Solving for Andreev bound states is an eigenproblem, so the information about them cannot be contained in the scattering matrix of the system at only a single energy. Of course in a short junction regime you can express all the states through the scattering amplitudes, but this requires an extra calculation step. In http://arxiv.org/abs/1408.1563 my collaborators and I have calculated Andreev level energies in the short junction limit starting from the scattering matrix using Kwant (see also the ancillary files with the source code). There would be an extra step required to get the wave functions of Andreev bound states, however in the short junction limit, most of the bound state wave functions are outside of the scattering region.

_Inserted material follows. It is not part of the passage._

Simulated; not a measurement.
{"formula": "Sc5Pd2In4", "space_group": "Pbam", "property": "magnetic ground state among collinear orders", "method": {"name": "r²SCAN", "program": "dft", "known_error": "On metals with no moment on V to Ni or in an f shell in our tests, it told rightly whether a magnet has a net moment or is an antiferromagnet in 4 of 7, gave moments to 7 of 18 that have no magnetic order, and made weak magnets' moments several times too large. Its competing phases and elements may have used any of our builds. Put on one zero, their energies agreed within 0.13 meV per atom in nine of ten, but about one magnetic run in fifty ended in another state."}, "notes": ["The moments are spins alone, and a site's is that within a sphere whose radius is about 0.4 of its atom's shortest bond.", "A label such as Sc1 counts that element's sites, in the structure's order."], "caution": "Some of these results are doubtful; see the notes after them.", "structure": {"cell": {"a": 7.698, "b": 17.564, "c": 3.378}, "sites": [["Sc", "2a", 0, 0, 0], ["Sc", "4g", 0.1253, 0.4189, 0], ["Sc", "4g", 0.2509, 0.2195, 0], ["Pd", "4h", 0.0385, 0.3055, 0.5], ["In", "4h", 0.0733, 0.8506, 0.5], ["In", "4h", 0.2049, 0.5674, 0.5]], "relaxed_in": "r²SCAN", "starting_structure": "a calculated one from the Open Quantum Materials Database"}, "values": {"magnetic_order": "antiferromagnetic", "kind_of_order_is_decided_in_this_method": false, "net_moment_μB_per_formula_unit": 0.0, "site_moments_μB": {"Sc1": [0.24, -0.24]}, "list_of_orders": [{"order": "the ground state's order (spins opposed in none of the Sc1–Sc1 pairs at 7.70 Å and half at 9.59 Å)", "energy_meV_per_magnetic_atom": -0.1}, {"order": "parallel spins", "energy_meV_per_magnetic_atom": 0}, {"order": "spins opposed in none of the Sc1–Sc1 pairs at 7.70 Å and all at 9.59 Å", "energy_meV_per_magnetic_atom": 1.6}, {"order": "spins opposed in all of the Sc1–Sc1 pairs at 7.70 Å and half at 9.59 Å", "energy_meV_per_magnetic_atom": 2.4}]}, "ground_state": {"method": "r²SCAN", "program": "dft", "energy_above_hull_meV_per_atom": 0}, "notes_on_the_results": {"notes": ["By their coarse meshes of k-points, the list's energies can be several meV off.", "The magnetic order is undecided, since the lowest states are too close to rank with confidence. One of them has a net moment of 0.4 μB per formula unit, and the values are for another. Spins are parallel out to 8.41 Å, and opposed in half of the Sc1–Sc1 pairs at 9.59 Å and in none at 10.13 Å. The spins form (010) layers 8.8 Å apart, two up and two down. DFT often gives a metal weak moments that the real one lacks, so this one's may not be real.", "This is the lowest state found from 11 collinear starts. The list's distances and energies, per magnetic atom, are from rougher runs with fewer k-points, on the structure relaxed from parallel spins. With the full k-points, and relaxed only where that promised a gain, this state lies 1.4 meV per magnetic atom below parallel spins. Relaxing this order promised next to no gain, so its structure is the one to which the parallel start relaxed. The list leaves out the state without moments, which lies at +13.6. The atoms that count as magnetic here are 1/5 of the Sc."]}}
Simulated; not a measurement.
{"formula": "RbNa2SnF8", "space_group": "P2/m", "property": "magnetic ground state among collinear orders", "method": {"name": "r²SCAN", "program": "dft", "known_error": "On insulators without a U in our tests, it told rightly whether a magnet has a net moment or is an antiferromagnet in 124 of 135, missed measured ordered moments by 0.4 μB on average, and gave an order to 9 of 22 that really have none. Its competing phases and elements may have used any of our builds. Put on one zero, their energies agreed within 0.13 meV per atom in nine of ten, but about one magnetic run in fifty ended in another state."}, "notes": ["The moments are spins alone, and a site's is that within a sphere whose radius is about 0.4 of its atom's shortest bond.", "A label such as F1 counts that element's sites, in the structure's order.", "The values with spin–orbit coupling rest on a further run, with no atom moved and the spins started along c. All the others leave it out.", "Where the moments lie on non-metals, the gap in r²SCAN can be far narrower than a hybrid functional's."], "caution": "Some of these results are doubtful; see the notes after them.", "values": {"magnetic_order": "antiferromagnetic", "kind_of_order_is_decided_in_this_method": true, "net_moment_μB_per_formula_unit": 0.0, "site_moments_μB": {"F1": [0.48, -0.48]}, "with_spin_orbit": {"sizes_of_spin_moments_μB": {"F": {"from": 0.0, "to": 0.48}}}, "without_it_on_the_same_k_points": {"sizes_of_spin_moments_μB": {"F": {"from": 0.0, "to": 0.48}}}, "list_of_orders": [{"order": "the ground state's order (spins opposed in all of the F1–F1 pairs at 3.09 Å, all at 5.00 Å, none at 5.04 Å and none at 7.75 Å)", "energy_meV_per_magnetic_atom": -2.6}, {"order": "spins opposed in all of the F1–F1 pairs at 3.09 Å, all at 5.00 Å, none at 5.04 Å and all at 7.75 Å", "energy_meV_per_magnetic_atom": -2.6}, {"order": "spins opposed in all of the F1–F1 pairs at 3.09 Å, all at 5.00 Å, all at 5.04 Å and all at 7.75 Å", "energy_meV_per_magnetic_atom": -2.6}, {"order": "spins opposed in all of the F1–F1 pairs at 3.09 Å, all at 5.00 Å, all at 5.04 Å and none at 7.75 Å", "energy_meV_per_magnetic_atom": -2.6}, {"order": "parallel spins", "energy_meV_per_magnetic_atom": 0}]}, "structure": {"cell": {"a": 4.975, "b": 7.757, "c": 5.043, "beta": 90.63}, "sites": [["Rb", "1a", 0, 0, 0], ["Na", "2l", 0.5, 0.2806, 0.5], ["Sn", "1b", 0, 0.5, 0], ["F", "2m", 0.3059, 0, 0.4728], ["F", "2n", 0.2508, 0.5, 0.3073], ["F", "4o", 0.2151, 0.3149, 0.8375]], "relaxed_in": "r²SCAN", "starting_structure": "a calculated one from the Alexandria database"}, "ground_state": {"method": "r²SCAN", "program": "dft", "energy_above_hull_meV_per_atom": 24}, "notes_on_the_results": {"notes": ["By their coarse meshes of k-points, the list's energies can be several meV off.", "The crystal's relaxation began in space group P-1 with 12 atoms in the primitive cell, and ended within 0.03 Å of the higher symmetry of space group P2/m.", "Spins are parallel out to 1.95 Å, and opposed in all of the F1–F1 pairs at 3.06 Å. The spins form (100) layers 1.9 to 3.0 Å apart, two up and two down.", "This is the lowest state found from 17 collinear starts. The list's distances and energies, per magnetic atom, are from rougher runs with fewer k-points, on the structure relaxed from parallel spins. With the two compared states relaxed and with the full k-points, this state lies 2.9 meV per magnetic atom below parallel spins. The list leaves out further states, from −0.1 up. The atoms that count as magnetic here are 1/4 of the F."]}}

On Mon, Jan 25, 2016 at 1:49 PM, anil firstname.lastname@example.org wrote:
I know that I can do this with a finite system doing exact diagonalization, but I was wondering why it is not possible to use the same mode matching procedure as in the normal case but with evanescent waves in the superconducting leads.

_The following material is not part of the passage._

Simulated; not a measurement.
{"formula": "RaMnP2O7", "space_group": "P-1", "property": "altermagnetism and spin splitting", "method": {"name": "r²SCAN+U (U = 1.7 eV on Mn)", "program": "dft", "known_error": "Its classing of a given order agreed with a second analysis for all 137 antiferromagnets in our tests, so it is as sure as the calculated order and structure."}, "notes": ["In the calculated order, spins are opposed in all of the Mn–Mn pairs at 3.39 Å and in none at 4.16 Å. The real crystal's pattern can be another.", "The values leave out spin–orbit coupling.", "The remaining notes are on the crystal's structure and ground state.", "Nearly all the compounds of Ra from which the hull is built are copies of like elements' compounds, so a missing competing phase is likelier than usual.", "In our tests on oxides of divalent Mn or Ni, the gap in r²SCAN with a U was mostly too narrow, by up to 1.8 eV.", "r²SCAN+U can choose the wrong magnetic order, or give one to a crystal that really has none."], "values": {"is_altermagnet": false, "largest_spin_moment_within_a_sphere_μB": 4.18}, "structure": {"cell": {"a": 5.48, "b": 7.416, "c": 7.749, "alpha": 102.53, "beta": 91.03, "gamma": 93.05}, "sites": [["Ra", "2i", 0.2183, 0.2728, 0.4326], ["Mn", "2i", 0.2074, 0.116, 0.8983], ["P", "2i", 0.2853, 0.6843, 0.9033], ["P", "2i", 0.2861, 0.767, 0.2853], ["O", "2i", 0.0622, 0.8844, 0.2995], ["O", "2i", 0.0971, 0.8348, 0.9072], ["O", "2i", 0.2231, 0.514, 0.7646], ["O", "2i", 0.2656, 0.6277, 0.0932], ["O", "2i", 0.2835, 0.6499, 0.4222], ["O", "2i", 0.4572, 0.2281, 0.1033], ["O", "2i", 0.4774, 0.1125, 0.7056]], "relaxed_in": "r²SCAN+U (U = 1.7 eV on Mn)", "starting_structure": "a guess, made by putting other elements into another crystal's structure, with its cell estimated from like compounds, by learned potentials and a fit to DFT's volumes"}, "ground_state": {"method": "r²SCAN+U", "program": "dft", "energy_above_hull_meV_per_atom": 0, "magnetic_order": "antiferromagnetic"}, "notes_on_the_results": {"notes": ["It isn't an altermagnet, since a translation takes one spin's atoms to the other's, which makes the two spins' bands the same at every k-point. None of the orders that were searched is one."]}}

On 25/01/2016 13:38, Anton Akhmerov wrote:
Indeed, the wave_function method computes scattering wave functions, and since superconductors have no scattering modes inside the gap, there are also no scattering wave functions. I am assuming you want to find Andreev bound states. The most straightforward strategy for that is to have a finite size piece of the superconductor as a part of your system (as opposed to having an infinite superconducting lead), and to search for eigenstates in the closed system, similar to this Kwant tutorial: http://kwant-project.org/doc/1/tutorial/tutorial3#closed-systems
On Mon, Jan 25, 2016 at 12:34 PM, anil email@example.com wrote:
I am trying to how understand how to compute the wavefunctions of a system with superconducting leads as a function of the phase difference, just as in the case of normal leads, using fsys.wave_function() where I would do it as a function of the energy. However, the result is always an empty array. Is there a way to make it work ?
Thanks in advance,